Dear public-school teachers in Georgia: Congratulations on surviving another year in the classroom.
As you take a moment to catch your breath and enjoy a brief respite before you start the process all over again, I hope you will reflect on the good you do, the impact you have on young people, your ability to make a difference. Yours isn’t a job. It is a calling.
Many years ago, I was part of an advisory board at the Grady College of Journalism at the University of Georgia. The board members were pre-eminent in their field: newspaper publishers, editors, a network-television president, the head of one of the nation’s largest advertising agencies and business leaders from across the country.
At the end of one of the meetings, the discussion got around to schoolteachers. It turned out that all in the room could name at least one teacher one had been influential in their life and could recite why. I never forgot that experience. That is when I realized that teachers are sculptors. Only you don’t work with clay, you shape future generations.
I don’t know where public education got off track. I suspect it was along about the time that our society went haywire and lost respect for authority as well as a lot of our core values. Maybe it was Watergate. Maybe it was Vietnam. Maybe we just woke up one day and decided that those who entertain us, like athletes and actors, are more important than those who protect us and educate us.
We ignore the fact that schools merely reflect the societal issues that surround them. Yet, we expect you to shut the schoolhouse door and lock out poverty, apathy, abuse and a lack of family structure and somehow magically teach a hungry child from a broken home how to conjugate verbs.
Society may be beyond repair, but I am hoping we can mend public education in Georgia. I am a member of Gov. Nathan Deal’s Education Reform Commission that has been tasked with the responsibility of looking at all facets of public education from funding to teacher recruitment and retention to “school choice.” I don’t know if I can make much of a difference — I’m still trying to understand all the acronyms.
As exciting as the possibilities are that the Education Reform Commission might be able to overhaul and improve public education in Georgia, including the opportunity to keep the best teachers in the classroom, I believe it is safe to say that you don’t have a lot of faith that we can do it right. I don’t blame you for feeling that way. We haven’t always walked our educational talk in this state.
Georgia has had more high-sounding education commissions, studies, task forces and blue-ribbon committees than a yard dog has fleas and not much to show for it. Gov. Deal says it is going to be different this time around. I have taken him at his word.
In the meantime, I remind you that the next general elections are a year away. That is when you can expect our intrepid public servants to once again wax eloquently about the fact that their mother/brother/sister/cousin was a schoolteacher and how they feel your pain and how hard they are working for you and blah, blah, blah.
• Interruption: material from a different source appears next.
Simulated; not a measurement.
{"material": "I4/mcm V₅Si₃(100) on Pm-3m Ca₃SnO(100)", "family": "metals on semiconductors and insulators", "design": {"substrate": "Ca3SnO", "film": "V5Si3", "fit": 1}, "method": "One abrupt interface between two stoichiometric slabs in vacuum, at 0 K, with the film strained to the substrate. Indices are on the axes of each space group's standard setting. Each crystal was relaxed beforehand in r²SCAN+rVV10 in VASP. The learned potential PET-MAD ranked its faces and endings, and with D3 chose the arrangement, and but for magnetic metals and some other magnets set the film's thinning and inner displacements and each slab's far face, which DFT holds as they are. r²SCAN+rVV10 in our DFT code (PAW, 480 eV, dipole correction) relaxed up to 6 Å on each side of the interface, and the same atoms of each slab alone, for up to three pairs of endings. The values are those of the pair with the highest work of separation less the cost of its two cuts, which is the potential's less what the bare slabs gain in DFT. Band edges are those of the unstrained bulk crystals in HSE06, plus any spin–orbit shift from r²SCAN in VASP, lined up by the atoms' potentials in each slab's middle, and followed to the interface along any field there.", "check_against_measurements": {"summary": "The barriers were compared with published measurements on 249 pairs, whatever face was measured and with a pair's two barriers related by its measured gap, and were 0.45 eV off for electrons and 0.53 for holes (root mean square), with the largest misses on wide gaps. Their differences between two substrates under one metal beat predicting none, though for electrons only narrowly without the gaps of over 5 eV, but those between two metals on one substrate didn't: they were 0.44 eV off against 0.38, though 70% of those measured at 0.2 eV or more had the right sign. The works were compared with those of 62 pairs, mostly from liquid drops on ceramics or glass and then raised by 28% (the median by which the solid metals' calculated surface energies exceed their liquids' measured surface tensions), and were 0.76 J/m² too high on average, most of all on nitrides, SiC and diamond, and their differences were worse than predicting none (1.04 against 0.54 J/m²). The dipole is unchecked. Where two metals' barriers were calculated to differ by 0.65 eV or more, the measured difference was typically a third of that, so a ranking of metals is the calculation's, and may not hold in real contacts. The 25 electron barriers that were calculated at 0.6 eV or less, with 1.5 eV or more for holes, were 0.5 eV too low on average. About a fifth of the library was added after this comparison: most of its magnets, ordered alloys and semimetals, every crystal of over 24 atoms, and those with Pr, Nd or a noble gas. Eleven electron barriers with those metals, seven of them Cr's, were then 0.77 eV off, or 0.43 without Cr on BN, which was 2.2 eV too low. Three more were stopped unfinished.", "properties": {"electron barrier": {"bar": "missed, with an error in a change of substrate of 0.63 eV, against a bar of 0.40 and 1.31 for predicting no change", "least_change_taken_as_resolved": "0.65 eV"}, "hole barrier": {"bar": "missed, with an error in a change of substrate of 0.80 eV, against a bar of 0.40 and 1.71 for predicting no change", "least_change_taken_as_resolved": "0.8 eV"}}, "failed": {"a barrier's change between two metals on one substrate": "an error of 0.44 eV, against a bar of 0.40 and 0.38 for predicting no change", "work of separation": "an error in a change of 1.04 J/m², against a bar of 0.45 and 0.54 for predicting no change"}}, "known_limit": "Against measurements of liquid metals on crystals with a gap, this method's works of separation did worse than predicting no change. They are those of ideal, clean faces, and can be many times the measured ones, above all on diamond, SiC and nitrides.", "warnings": ["Nothing tests how far the two crystals would react in time, or whether this interface could be grown. Other faces, endings or oxygen contents can give very different values."], "caution": "Some of these results are doubtful; see the notes after them.", "substrate": {"formula": "Ca3SnO", "space_group": "Pm-3m", "lattice_lengths_A": [4.809, 4.809, 4.809], "face": "(100)", "cells_in_the_ending": 2, "outer_planes_before_relaxing": "Ca₂O, Ca₂Sn₂ at 2.4 Å", "on_the_relaxed_bare_face": "each element's outermost atom lies at a depth of 0.0 Å for O, 0.0 Å for Ca and 2.1 Å for Sn", "hse06_gap_eV": 0.24, "r2scan_rvv10_gap_without_spin_orbit_coupling_eV": 0.12, "spin_orbit_coupling_included": true, "bare_ionisation_energy_eV": 1.56, "bare_electron_affinity_eV": 1.32}, "film": {"formula": "V5Si3", "space_group": "I4/mcm", "lattice_lengths_A": [9.34, 9.34, 4.69], "face": "(100)", "cells_in_the_ending": 1, "outer_planes_before_relaxing": "V₂, Si₂ at 1.0 Å, V₂ at 1.9 Å, V₂Si₂ at 2.6 Å", "on_the_relaxed_bare_face": "each element's outermost atom lies at a depth of 0.0 Å for V and 0.7 Å for Si", "note": "The lattice lengths are the unstrained crystal's, and the bare levels the strained film's.", "bare_work_function_eV": 3.68}, "fit": "1 cell of V₅Si₃(100) on 2 of Ca₃SnO(100), with [001] along [001], in 46.2 Å² and 98 atoms; the film is strained by +3.0% and +2.5% in the plane and −1.1% along its normal", "values": {"electron_barrier_eV": 0.28, "hole_barrier_eV": -0.04, "work_of_separation_J_per_m2": 2.37, "shortest_distance_across_A": 2.1, "interface_dipole_eV": 2.08}, "standard_errors": {}, "definitions": {"electron_barrier_eV": "The substrate's conduction edge less the Fermi level.", "hole_barrier_eV": "The Fermi level less the substrate's valence edge.", "work_of_separation_J_per_m2": "The energy to part the interface into two relaxed slabs, with the film still strained.", "shortest_distance_across_A": "The shortest distance between an atom of the substrate and one of the film.", "interface_dipole_eV": "How far joining raises the film's levels against the substrate's, from where a common vacuum level puts them."}, "search": ["the learned potential PET-MAD, with D3's dispersion, relaxed 30 placings of 3 pairs of endings, and has a work of separation of 2.47 J/m² for this one", "Ca₃SnO(100) is made neutral by a partly filled outer plane, and ends, before relaxing and in 2 cells of its face, in Ca₂O, Ca₂Sn₂ at 2.4 Å", "V₅Si₃ ends, before relaxing and in one cell of its face, in V₂, Si₂ at 1.0 Å, V₂ at 1.9 Å, V₂Si₂ at 2.6 Å"], "other_endings": ["in the same DFT with V₅Si₃ ending in Si₂, V₂ at 0.9 Å, V₂Si₂ at 1.6 Å, V₂ at 2.2 Å, which ranks 0.70 J/m² behind: electron barrier 0.74 eV, hole barrier −0.50 eV, dipole +2.78 eV and work of separation 1.83 J/m², with a bare work function of 4.85 eV for V₅Si₃ and V–O nearest across (its joined cell's furthest atom, of Ca, moved 0.73 Å; less sure, for charge in r²SCAN's own bands and a negative barrier)", "in the same DFT with V₅Si₃ ending in V₂, V₂ at 0.5 Å, Si₂ at 1.0 Å, V₂ at 1.9 Å, which ranks 0.80 J/m² behind: electron barrier 0.56 eV, hole barrier −0.32 eV, dipole +1.85 eV and work of separation 1.69 J/m², with a bare work function of 3.73 eV for V₅Si₃ and V–O nearest across (its joined cell's furthest atom, of Ca, moved 0.48 Å; less sure, for charge in r²SCAN's own bands and a negative barrier)"], "bonding": "shortest distance across 2.10 Å (V–O, the film's atom first); contacts within 1.17 times their covalent radii and 0.7 Å of both atoms' shortest: V–O 4.3 per nm² at 2.10–2.18 Å, Si–Ca 15.1 per nm² at 2.60–3.21 Å, V–Sn 2.2 per nm² at 2.93 Å, V–Ca 8.6 per nm² at 3.44–3.46 Å", "structure": {"cell_A": [[0.0, 4.809, 0.0], [-9.618, 0.0, 0.0], [0.0, 0.0, 51.2]], "symbols": "Ca Ca O Ca Sn Ca Sn Ca Ca O Ca Ca O Ca Sn Ca Sn Ca Ca O Ca Ca O Ca Sn Ca Sn Ca Ca O Ca Ca O Ca Sn Ca Sn Ca Ca O Ca Ca O Ca Sn Ca Sn Ca Ca O V V Si Si V V V V Si Si V V Si Si V V V V Si Si V V V V Si Si V V Si Si V V V V Si Si V V V V Si Si V V Si Si V V", "substrate_atoms": 50, "positions_from_the_learned_potential_A": [[-0.24, 2.4, 6.77], [-2.87, 4.8, 6.74], [-2.35, 2.41, 6.72], [-2.69, 2.4, 9.01], [-0.01, 0.0, 8.85], [-6.95, 2.4, 8.95], [-4.83, 4.81, 9.19], [-0.01, 2.41, 11.29], [-2.39, 0.0, 11.41], [-2.39, 2.4, 11.44], [-4.81, 2.41, 11.5], [-7.23, 0.0, 11.37], [-7.23, 2.4, 11.36], [-2.4, 2.4, 13.8], [0.0, 0.0, 13.8], [-7.21, 2.4, 13.8], [-4.81, 0.0, 13.8], [0.0, 2.4, 16.2], [-2.4, 0.0, 16.2], [-2.4, 2.4, 16.2], [-4.81, 2.4, 16.2], [-7.21, 0.0, 16.2], [-7.21, 2.4, 16.2], [-2.4, 2.4, 18.61], [0.0, 0.0, 18.61], [-7.21, 2.4, 18.61], [-4.81, 0.0, 18.61], [0.0, 2.4, 21.01], [-2.4, 0.0, 21.01], [-2.4, 2.4, 21.01], [-4.81, 2.4, 21.01], [-7.21, 0.0, 21.01], [-7.21, 2.4, 21.01], [-2.4, 2.4, 23.42], [0.0, 0.0, 23.42], [-7.21, 2.4, 23.42], [-4.81, 0.0, 23.42], [-0.02, 2.41, 25.76], [-2.41, 0.0, 25.84], [-2.37, 2.41, 25.85], [-4.78, 2.41, 25.85], [-7.21, 0.0, 25.78], [-7.25, 2.4, 25.78], [-2.28, 2.4, 28.32], [-9.61, 0.0, 28.31], [-7.34, 2.41, 28.12], [-4.77, 0.0, 28.09], [-4.91, 2.41, 30.45], [-6.9, 0.0, 30.41], [-7.35, 2.4, 30.35], [-1.63, 2.41, 44.47], [-0.13, 0.01, 44.48], [-2.56, 0.0, 43.86], [-8.82, 2.4, 43.86], [-7.95, 4.81, 42.98], [-3.42, 2.4, 42.98], [-0.88, 3.6, 42.29], [-0.88, 1.2, 42.29], [-5.69, 3.61, 42.48], [-5.69, 1.2, 42.47], [-3.57, 0.0, 41.59], [-7.8, 2.4, 41.59], [-8.91, 4.81, 40.76], [-2.47, 2.4, 40.76], [-6.39, 4.81, 40.3], [-4.99, 2.41, 40.29], [-0.14, 2.4, 39.76], [-1.62, 4.81, 39.76], [-7.26, 2.4, 39.22], [-4.11, 4.8, 39.22], [-3.03, 2.4, 38.39], [-8.35, 0.0, 38.39], [-5.69, 1.2, 37.7], [-5.69, 3.6, 37.7], [-0.88, 1.2, 37.7], [-0.88, 3.6, 37.71], [-8.35, 2.4, 37.02], [-3.03, 4.8, 37.02], [-4.1, 2.4, 36.17], [-7.27, 4.81, 36.19], [-1.61, 2.4, 35.64], [-0.15, 4.81, 35.64], [-4.99, 4.81, 35.14], [-6.39, 2.4, 35.15], [-2.5, 4.81, 34.66], [-8.89, 2.41, 34.63], [-7.82, 4.81, 33.8], [-3.52, 2.41, 33.76], [-0.95, 3.57, 33.19], [-0.95, 1.23, 33.2], [-5.66, 3.62, 33.02], [-5.66, 1.19, 33.02], [-3.43, 4.81, 32.41], [-7.86, 2.4, 32.33], [-9.13, 0.0, 31.76], [-2.29, 2.4, 31.47], [-9.5, 2.41, 30.62], [-1.67, 4.81, 30.7]], "relaxed_positions_A": [[-0.24, 2.4, 6.77], [-2.87, 4.8, 6.74], [-2.35, 2.41, 6.72], [-2.69, 2.4, 9.01], [-0.01, 0.0, 8.85], [-6.95, 2.4, 8.95], [-4.83, 4.81, 9.19], [-0.01, 2.41, 11.29], [-2.39, 0.0, 11.41], [-2.39, 2.4, 11.44], [-4.81, 2.41, 11.5], [-7.23, 0.0, 11.37], [-7.23, 2.4, 11.36], [-2.4, 2.4, 13.8], [0.0, 0.0, 13.8], [-7.21, 2.4, 13.8], [-4.81, 0.0, 13.8], [0.0, 2.4, 16.2], [-2.4, 0.0, 16.2], [-2.4, 2.4, 16.2], [-4.81, 2.4, 16.2], [-7.21, 0.0, 16.2], [-7.21, 2.4, 16.2], [-2.4, 2.4, 18.61], [0.0, 0.0, 18.61], [-7.21, 2.4, 18.61], [-4.81, 0.0, 18.61], [0.0, 2.4, 21.01], [-2.4, 0.0, 21.01], [-2.4, 2.4, 21.01], [-4.81, 2.4, 21.01], [-7.21, 0.0, 21.01], [-7.21, 2.4, 21.01], [-2.4, 2.4, 23.42], [0.0, 0.0, 23.42], [-7.21, 2.4, 23.42], [-4.81, 0.0, 23.42], [-0.02, 2.4, 25.75], [-2.4, -0.0, 25.84], [-2.37, 2.4, 25.82], [-4.77, 2.4, 25.86], [-7.2, 0.0, 25.78], [-7.23, 2.4, 25.78], [-2.27, 2.4, 28.32], [-9.62, -0.0, 28.26], [-7.33, 2.4, 28.12], [-4.71, -0.0, 28.17], [-4.94, 2.4, 30.45], [-6.94, 0.0, 30.39], [-7.4, 2.4, 30.34], [-1.64, 2.41, 44.52], [-0.15, 0.01, 44.52], [-2.58, 0.0, 43.91], [-8.83, 2.41, 43.9], [-7.97, 4.81, 43.02], [-3.44, 2.41, 43.03], [-0.9, 3.61, 42.33], [-0.89, 1.2, 42.33], [-5.7, 3.61, 42.52], [-5.7, 1.2, 42.51], [-3.59, 0.0, 41.64], [-7.82, 2.41, 41.64], [-8.93, 4.81, 40.8], [-2.48, 2.4, 40.8], [-6.4, 4.81, 40.34], [-5.01, 2.41, 40.34], [-0.15, 2.4, 39.8], [-1.64, 4.81, 39.8], [-7.28, 2.4, 39.26], [-4.13, 4.81, 39.26], [-3.04, 2.4, 38.43], [-8.37, 0.0, 38.43], [-5.7, 1.2, 37.75], [-5.7, 3.61, 37.75], [-0.89, 1.2, 37.75], [-0.89, 3.61, 37.75], [-8.37, 2.41, 37.06], [-3.04, 4.81, 37.06], [-4.12, 2.4, 36.21], [-7.29, 4.81, 36.23], [-1.62, 2.4, 35.67], [-0.18, 4.81, 35.67], [-5.02, 4.81, 35.16], [-6.41, 2.4, 35.17], [-2.54, 4.81, 34.7], [-8.9, 2.4, 34.66], [-7.82, 4.81, 33.84], [-3.53, 2.4, 33.8], [-0.96, 3.59, 33.25], [-0.96, 1.22, 33.25], [-5.67, 3.62, 33.02], [-5.67, 1.19, 33.02], [-3.44, 4.81, 32.4], [-7.89, 2.4, 32.37], [-9.12, -0.0, 31.82], [-2.31, 2.4, 31.53], [-9.55, 2.41, 30.64], [-1.61, 4.81, 30.71]], "largest_force_eV_per_A": 0.028}, "notes_on_the_results": {"warnings": ["The slab of Ca₃SnO carries a field, by which its levels are put 0.13 eV lower at the interface than in its middle. The values are less sure for that.", "Ca₃SnO's bare levels, and so the dipole, are those of its partly filled plane, and may be far from a real surface's. So may the line-up, where the crystals hardly bond.", "r²SCAN all but closes Ca₃SnO's gap, so its edges are less sure.", "A negative barrier's size isn't reliable, since the edges were corrected after the charge had settled, and the k-mesh misses the band's extremum. It means that there is little or no barrier, and that the other is about the gap."]}, "run_times": ["structure search with the learned potential PET-MAD and D3 (98 atoms): 269 s on 16 vCPUs (AMD EPYC).", "r²SCAN+rVV10 potentials and edges of a bulk crystal in our DFT code (5 atoms): 4 s on 16 vCPUs (AMD EPYC).", "HSE06 band edges of a bulk crystal in our DFT code (5 atoms): 8 s on 16 vCPUs (AMD EPYC).", "r²SCAN+rVV10 relaxation of a slab in our DFT code, 7 runs (48 to 98 atoms): 64 to 764 s each on 16 vCPUs (Intel Xeon).", "r²SCAN+rVV10 single point of a slab in our DFT code, 7 runs (48 to 98 atoms): 62 to 434 s each on 16 vCPUs (Intel Xeon)."]}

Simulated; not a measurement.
{"film": "TaSi2", "face": "TaSi₂(10-12)", "precursor": "TaCp(CO)4", "co_reactants": ["Si2H6"], "abbreviations": {"CpH": "cyclopentadiene, C5H6", "Cp": "cyclopentadienyl, C5H5"}, "about": "A calculated cycle of thermal atomic layer deposition (ALD), in growth on one face of the film itself, so it says nothing of nucleation on another material. Its values are calculated, and use a measurement only where they say so. The precursor and the process may never have been tried, and volatility wasn't calculated. * marks an adsorbed species, (g) a gas and (s) a solid. Formulas show which atoms are joined, and no multiple bonds.", "caveat": "In rev-vdW-DF2's tests of this slab with Cl, CO and an adatom, a finer k-mesh than the energies' moved an energy of adsorption by up to 0.009 eV (0.6%), a wider cell (where the site was the same) by 0.01 eV (0.7%), and more held layers by 0.06 eV (3.8%), where the percentages are of those energies' mean size.", "series": ["Thermal ALD on TaSi₂(10-12) with Si2H6, in which the metal's precursor changes", "Thermal ALD on TaSi₂(10-12) from TaCp(CO)4, in which the co-reactant changes", "Thermal ALD from TaCp(CO)4 and Si2H6, in which the film or its face changes"], "conditions": "TaCp(CO)4 at 10 Pa for 2 s, then Si2H6 at 100 Pa for 10 s, each followed by 5 s in vacuum.", "method": {"slab": "The slab was cut from the crystal at rev-vdW-DF2's lattice (a = 4.800, c = 6.586 Å), and is 7.6 Å thick, with its lowest 52% of atoms held and Si outermost. In rev-vdW-DF2 it had the lowest surface energy of 24 endings of 6 low-index faces that aren't polar, each in its smallest cell, at chemical potentials midway between those of the film's equilibria with its two neighbouring solids.", "dft": "Plane-wave PAW DFT in our DFT code. Each adsorbed fragment and each step was calculated alone on a slab about 11 to 14 Å wide. Learned potentials proposed poses and paths, and rev-vdW-DF2 gave the structures and the adsorbates' harmonic vibrations. r²SCAN+rVV10, optB88-vdW and RPBE are single points on those. optB88-vdW is close kin to rev-vdW-DF2, so their agreement shows little. RPBE has no dispersion, and can leave a molecule unbound on those structures, which acts as a false barrier to its landing, so its kinetics means little for bulky precursors.", "network": "The steps were listed by rule: the loss of each ligand, the scissions of small fragments, chosen transfers of H and of ligands, and the ways to volatile products. A step outside that list may be faster. A metal complex or silane that any of our cycles doses is taken only in the pose in which it lands, even where a step makes it on the face. Some have a form that is lower by 0.2 to about 2 eV, so such a step can be far too slow. A larger ligand breaks down only by the one or two routes that a rough search with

They must think we fell off the education turnip truck. We all know that once they are re-elected it is back to business as usual, which includes promoting private-school tuition-tax breaks, cozying up to for-profit charter-school management companies, messing with curriculum while homeschooling their own kids and trying to fix a teacher-retirement system that doesn’t seem to be broken. It wouldn’t be a bad idea for you to flunk a few of them at the ballot box when the opportunity arises.
In spite of all of the obstacles we throw in your way, you soldier on. While we are eager to point out the failures in public education, no one seems to focus on all the young people you have inspired to bigger and better things and who will one day sit in a meeting as I witnessed those many years ago at the Grady College and talk about how you made a difference in their lives and why.
That is why you do what you do. You make a difference. A big difference. Thank you for your efforts. Enjoy the break. You have earned it.